* INSTRUCTIONS FOR THE TASK
All lines from the one that mentions "We ran DFT (r2SCAN)" through the last of the entries below must be copied exactly, with both ends kept.

+++

Computed values

compound, space group, system, functional, remark, result, experimental value
rhombohedral LiNO3, R-3c, spin polarization neglected, r2SCANh, -, calculated bandgap energy 4.78 eV, -
hexagonal Hf4SiN3, P63/mmc, (10-10) slab, DFT-r2SCAN, "on (10−10), next to Hf and Si, at a higher saddle than the lowest, with the bond at 1.25 Å", N2 dissociation TS energy (r2SCAN) 1.092 eV, -
tetragonal Tb2Pd5Ge2, P4/mmm, (112) slab, DFT-r2SCAN, -, work function 4.33 eV, -
La4Ni3FeO12, P-1, -, DFT-r2SCAN, -, crystal elongation from the Wulff construction 1.02; flatness of the equilibrium crystal habit 1.043; weighted surface energy of the Wulff shape 1.18 J/m2; E_f of a 5 nm nanoparticle -2.454 eV atom⁻¹; ECS sphericity 0.91, -
orthorhombic TbRhSb, Pnma, -, DFT-r2SCAN, 4f moments left out, net magnetization 0.00 μ_B/atom, -
orthorhombic YGaN2, Pna21, -, a search for surface states (r2SCAN), may differ on a face or cut of like energy, calculated extent of unoccupied surface states into the band gap 0.22 eV; calculated in-gap extent of occupied surface states above the bulk VBM 0.16 eV; calculated part of the energy gap E_g taken up by surface states 0.38 eV, -
cubic CaZrO3, Pm-3m, (100) surface, DFT-r2SCAN, -, E_vac − E_VBM 5.20 eV, -
monoclinic Hf2PtCu, P21/m, -, DFT-r2SCAN, -, ΔH_f -0.70 eV atom⁻¹, -
Th2CI3, C2/m, -, r2SCAN+D4, -, ΔH_f -1.20 eV atom⁻¹, -
dhcp La, P63/mmc, (10-10) surface, DFT-r2SCAN, -, work function 3.08 eV, "La (α, hexagonal, P63/mmc): work function 3.5 eV"
orthorhombic Nb4V2Si5, Ibam, (110) slab, DFT-r2SCAN, -, work function 4.97 eV, -
trigonal AlSiTe3, P-31m, -, a search for surface states (r2SCAN), -, calculated part of the energy gap E_g taken up by surface states 0.01 eV; calculated in-gap extent of occupied surface states above the bulk VBM 0.01 eV; calculated extent of unoccupied surface states into the band gap 0.00 eV, -
orthorhombic Fe2Pt3Al, Cmmm, (151) slab, DFT-r2SCAN, -, surface energy per unit area 1.93 J/m2, -
tetragonal Sc4SiS3, I4/mmm, -, DFT-r2SCAN, -, crystallographic density D_x 3.43 g/cm3; energy relative to competing phases -4 meV per atom; cohesion energy 5.52 eV atom⁻¹; DOS at E_F 0.37 per eV per atom, -
hexagonal Ti3Ni12Ga, P-6m2, -, DFT-r2SCAN, -, mean E_vac for a set of vacancies 1.89 eV, -
orthorhombic KNaAg2GeS4, F222, -, DFT-HSE06, -, calculated bandgap energy 2.54 eV, -
Cu2CdGeTe3Se, Cm, -, r2SCAN+rVV10, -, volume per atom 26.8 Å³ per atom, -
trigonal Zr6CN2, P-31m, -, DFT-r2SCAN, -, crystallographic density D_x 6.50 g/cm3; energy relative to competing phases 41 meV per atom; cohesion energy 6.84 eV atom⁻¹; DOS at E_F 0.50 per eV per atom, -
trigonal Nb5W4, P-3m1, (01-13) slab, the study of adsorption in HSE06 (starting from r2SCAN's structures), -, hybrid-DFT (HSE06) adsorption energy for *N -2.99 eV; hybrid-DFT (HSE06) adsorption energy for *O -2.37 eV; nitrogen adsorption energy minus oxygen adsorption energy with the HSE06 hybrid functional -0.626 eV, -
orthorhombic BaTm2ZnO5, Pnma, -, DFT-HSE06, -, volume per atom 13.3 Å³ per atom, volume 13.57 Å³/atom (diffraction)
MnPtAl, P63/mmc, -, DFT-r2SCAN, -, crystallographic density D_x 10.30 g/cm3; energy relative to competing phases -14 meV per atom; cohesion energy 5.00 eV atom⁻¹; DOS at E_F 0.31 per eV per atom, -
In3S4, R-3m, (0001) surface, r2SCAN+rVV10, -, surface energy per unit area 0.14 J/m2, -
monoclinic Gd8Nb7O28(PO4), C2, -, DFT-r2SCAN, -, shear modulus μ 47 GPa; Young's modulus E 128 GPa, -
Hg3BeSe4, I-42m, -, r2SCAN+rVV10, -, closest approach in energy of the next band to the lowest conduction band in the vicinity of the CBM 2.14 eV; smallest principal value of the conduction-band effective mass tensor 0.04 m_0; maximum directional electron effective mass 0.07 m_0; energy separation between the CBM and the opposite-spin conduction band edge 0.00 eV; vertical energy gap from the conduction band edge to the next band up 2.23 eV; smallest separation ΔE_min to the next band for near-edge hole states 0.00 eV, -
trigonal BiRu2O6, P-31m, -, DFT-r2SCAN, -, crystallographic density D_x 7.31 g/cm3; energy relative to competing phases 28 meV per atom; cohesion energy 4.71 eV atom⁻¹, -
rhombohedral Pu8P4HCl8, R3m, -, r2SCAN+rVV10, -, crystallographic density D_x 7.44 g/cm3; cohesion energy 4.59 eV atom⁻¹; DOS at E_F 0.524 per eV per atom, -
orthorhombic BaCuScS3, Cmcm, "gap: HSE06, wavelength: 589, thickness: 500", "an independent-particle absorption spectrum (r2SCAN, shifted to HSE06's gap)", -, calculated absorption onset relative to the band gap 0.69 eV; index of refraction at 589 nm 2.77; double refraction for 589 nm light 0.188, -
rhombohedral Ca3Al2O6, R-3, -, DFT-HSE06, -, calculated smallest direct gap 4.97 eV, -
trigonal Ta2N, P-3m1, -, DFT-r2SCAN, -, bulk modulus B 292 GPa, Ta2N (phase not stated): bulk modulus 360 GPa
hexagonal Hf4CuN2, P63/mmc, -, DFT-HSE06, -, calculated bandgap energy 0.00 eV, -
orthorhombic InS, Pnnm, -, DFT-HSE06, -, calculated smallest direct gap 2.54 eV; bandgap calculated with spin–orbit coupling (SOC) 2.21 eV, "smallest direct gap 2.45 eV (single crystal, 290 K, electroreflectance), band gap 2.11 eV (orthorhombic, single crystal, 10 K, optical absorption)"
orthorhombic Mg2Ru5B4, Pbam, (100) slab, DFT-r2SCAN, "on (100), O next to Mg, H to Mg and Ru", energy barrier for H2O dissociation from the molecularly adsorbed state (r²SCAN) 0.41 eV; H2O dissociation TS energy (r2SCAN) -0.49 eV, -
{"compound": "MnCu4Al5", "space_group": "P4/mmm", "system": "-1.5% biaxial strain in the (100) plane", "method": "GAM", "net spin moment [μB per atom]": 0.23}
DFT results

Q: What does r2SCAN give for orthorhombic Sc3In2YN6 (space group Amm2)?
A: The volume is 12.4 A^3/atom.

Task: estimate the HSE06 result for antifluorite lithium oxide.
Answer: volume 7.9 A^3/atom
Experiment gives Li2O (Fm-3m) a volume of 8.23 Å³/atom (diffraction).

Task: estimate the SevenNet-l3i5 (machine-learned potential) result for tetragonal TiAl2Si (space group I4/mmm) (remark: without LO-TO splitting).
Answer: highest optical phonon frequency at Γ 345 cm^-1

Q: What does SCAN+rVV10 give for RbIn2TlSe4 (space group P-6m2) (+1% biaxial strain in the (10-10) plane)?
A: The volume is 27.8 A^3/atom.

Task: estimate the PBEsol result for Na2YBiTe3Se (space group Pm) (-1% biaxial strain in the (010) plane).
Answer: calculated E_g 1.53 eV

Task: estimate the PBEsol result for rhombohedral InAl4PAs4 (space group R3m) (+1.5% strain along [0001], no Poisson relaxation).
Answer: calculated direct gap E_g,dir 0.891 eV

Task: estimate the HSE06 result for orthorhombic CaLaNi2Si4 (space group Amm2) (ε_biax = +3% in the (100) plane, all other strains zero).
Answer: calculated E_g 0.00 eV

Task: estimate the PBEsol result for tetragonal BiSeO (space group I4/mmm) (remark: doubtful: the gap is so narrow that the bands may be inverted).
Answer: electron band mass 0.25 m0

HfPd2Pt (space group P4/mmm); rSCAN (remark: doubtful: it includes the strain energy of another functional's geometry); energy of mixing from HfPd3 and HfPt3 in the Pm-3m structure: -24.70 meV/atom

DFT results

r²SCAN+rVV10 run on (111)-oriented CoSi₂ with a bare surface ending in the atomic planes Si, Co, Si, surface Co atom (bonded to 7 Si, and to Si of the adsorbate; 0.4 Å below the adsorbate-free surface's top heavy atom) beside intact adsorbed SiH2(NMe2)2, coverage 0.91 per nm² (remark: partly dissociated, with a bond stretched by over 18%) finished: shortest Co-Si bond distance = 2.28 Å, longest Co–Si bond = 2.43 Å, surface–adsorbate Co–Si bond length = 2.36 Å
r²SCAN on r²SCAN+rVV10 geometries run on bare TiN(100), surface N atom (bonded to 5 Ti, and to Mo of the adsorbate; level with the adsorbate-free surface's top heavy atom) beside intact adsorbed MoF6, coverage 0.86 per nm² finished: Bader atomic charge q(N) in the electronic ground state = -1.71 e, Bader charge on N in the core-hole state, including the charge of the hole = -1.45 e
r²SCAN ΔSCF on r²SCAN+rVV10 geometries run on bare NiSi (010) substrate (Pnma axes, b < a, c), C atom (bonded to 3 F and C; one of 2 alike) of intact adsorbed hexafluoroacetylacetone (enol), coverage 0.89 per nm² (remark: not checked against measurements; the thin slab distorts; the surface is metastable, as it has a lower form) finished: core-level C 1s binding-energy shift (relative to C bonded to 3 F and C in gaseous Hhfac, 1.32, 1.34, 1.35 and 1.54 Å from its heavy neighbours, after adding the adsorbate-free surface's work function) = -2.17 eV, initial-state part of the C 1s shift (relative to C bonded to 3 F and C in gaseous Hhfac, 1.32, 1.34, 1.35 and 1.54 Å from its heavy neighbours, after adding the adsorbate-free surface's work function) = -0.08 eV, final-state (screening) part of the C 1s shift (relative to C bonded to 3 F and C in gaseous Hhfac, 1.32, 1.34, 1.35 and 1.54 Å from its heavy neighbours, after adding the adsorbate-free surface's work function) = -2.09 eV
PBEsol ΔSCF on HSE06 geometries run on model 4 of SiO₂ on polar 4H-SiC surfaces, C atom (bonded to 1 O at 1.47 Å and 3 Si at 1.87 to 1.92 Å; 0.8 Å into the 4H-SiC from the interface at the C face (000-1) of 4H-SiC) in a stack (remark: atoms' shifts narrowly missed their lab check; one small model of the interface) finished: EB − ⟨EB⟩ for C 1s (average taken inside the 4H-SiC) = 1.72 eV, initial-state C 1s core-level BE shift with the mean line inside the 4H-SiC taken as zero = 1.46 eV, core-hole screening contribution to the C 1s shift with respect to the average line in the interior of the 4H-SiC = 0.26 eV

DFT results

We ran r2SCAN meta-GGA on an O atom (bonded to 2 In and 2 Zn; to 1 In, 1 Ga and 1 Zn without the defect; 3.52 Å from the defect) at interstitial H (charge -1; as a hydroxyl; nearest metals In at 2.5 Å, In at 2.5 Å, In at 2.8 Å, Zn at 2.8 Å and In at 3.0 Å) in InGaZnO4 (amorphous, quench rate = 270 K/ps) (remark: such values missed their lab check; a learned potential made the glass; metals trap two of the electrons, and in HSE06 such forms are almost never as stable as charge +1; the sign means little, as η is near 1) and found that its NQCC C_Q for ¹⁷O is 1.63 MHz and its electric field gradient asymmetry parameter is 0.99.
Computed values

We ran DFT (r2SCAN) on the H-doped Σ3 (111)[1-10] coherent twin grain boundary of fcc Cu (solute coverage 1.51 atoms/nm²) (remark: this method missed its lab check; the solute's site lies off the boundary plane) and found that its segregation energy from its most stable site in bulk Cu (negative if bound) (most stable site) is -0.01 eV.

* fluorinated α-Al2O3(0001), with 15.3 F per nm², top Al atom (originally bonded to 3 O and 3 F) carrying 1 Br (the surface has 1 F fewer), 1.37 nm² cell: r2SCAN+rVV10 Bader charge of the Al atom 2.58 e, outward displacement of the Al atom 0.06 Å, length of the Al atom's shortest bond to the surface 1.76 Å, number of the Al atom's remaining bonds to the surface 5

+++

* RESPONSE AREA
We ran DFT (r2SCAN) on the H-doped Σ3 (111)[1-10] coherent twin grain boundary of fcc Cu (solute coverage 1.51 atoms/nm²) (remark: this method missed its lab check; the solute's site lies off the boundary plane) and found that its segregation energy from its most stable site in bulk Cu (negative if bound) (most stable site) is -0.01 eV.

* fluorinated α-Al2O3(0001), with 15.3 F per nm², top Al atom (originally bonded to 3 O and 3 F) carrying 1 Br (the surface has 1 F fewer), 1.37 nm² cell: r2SCAN+rVV10 Bader charge of the Al atom 2.58 e, outward displacement of the Al atom 0.06 Å, length of the Al atom's shortest bond to the surface 1.76 Å, number of the Al atom's remaining bonds to the surface 5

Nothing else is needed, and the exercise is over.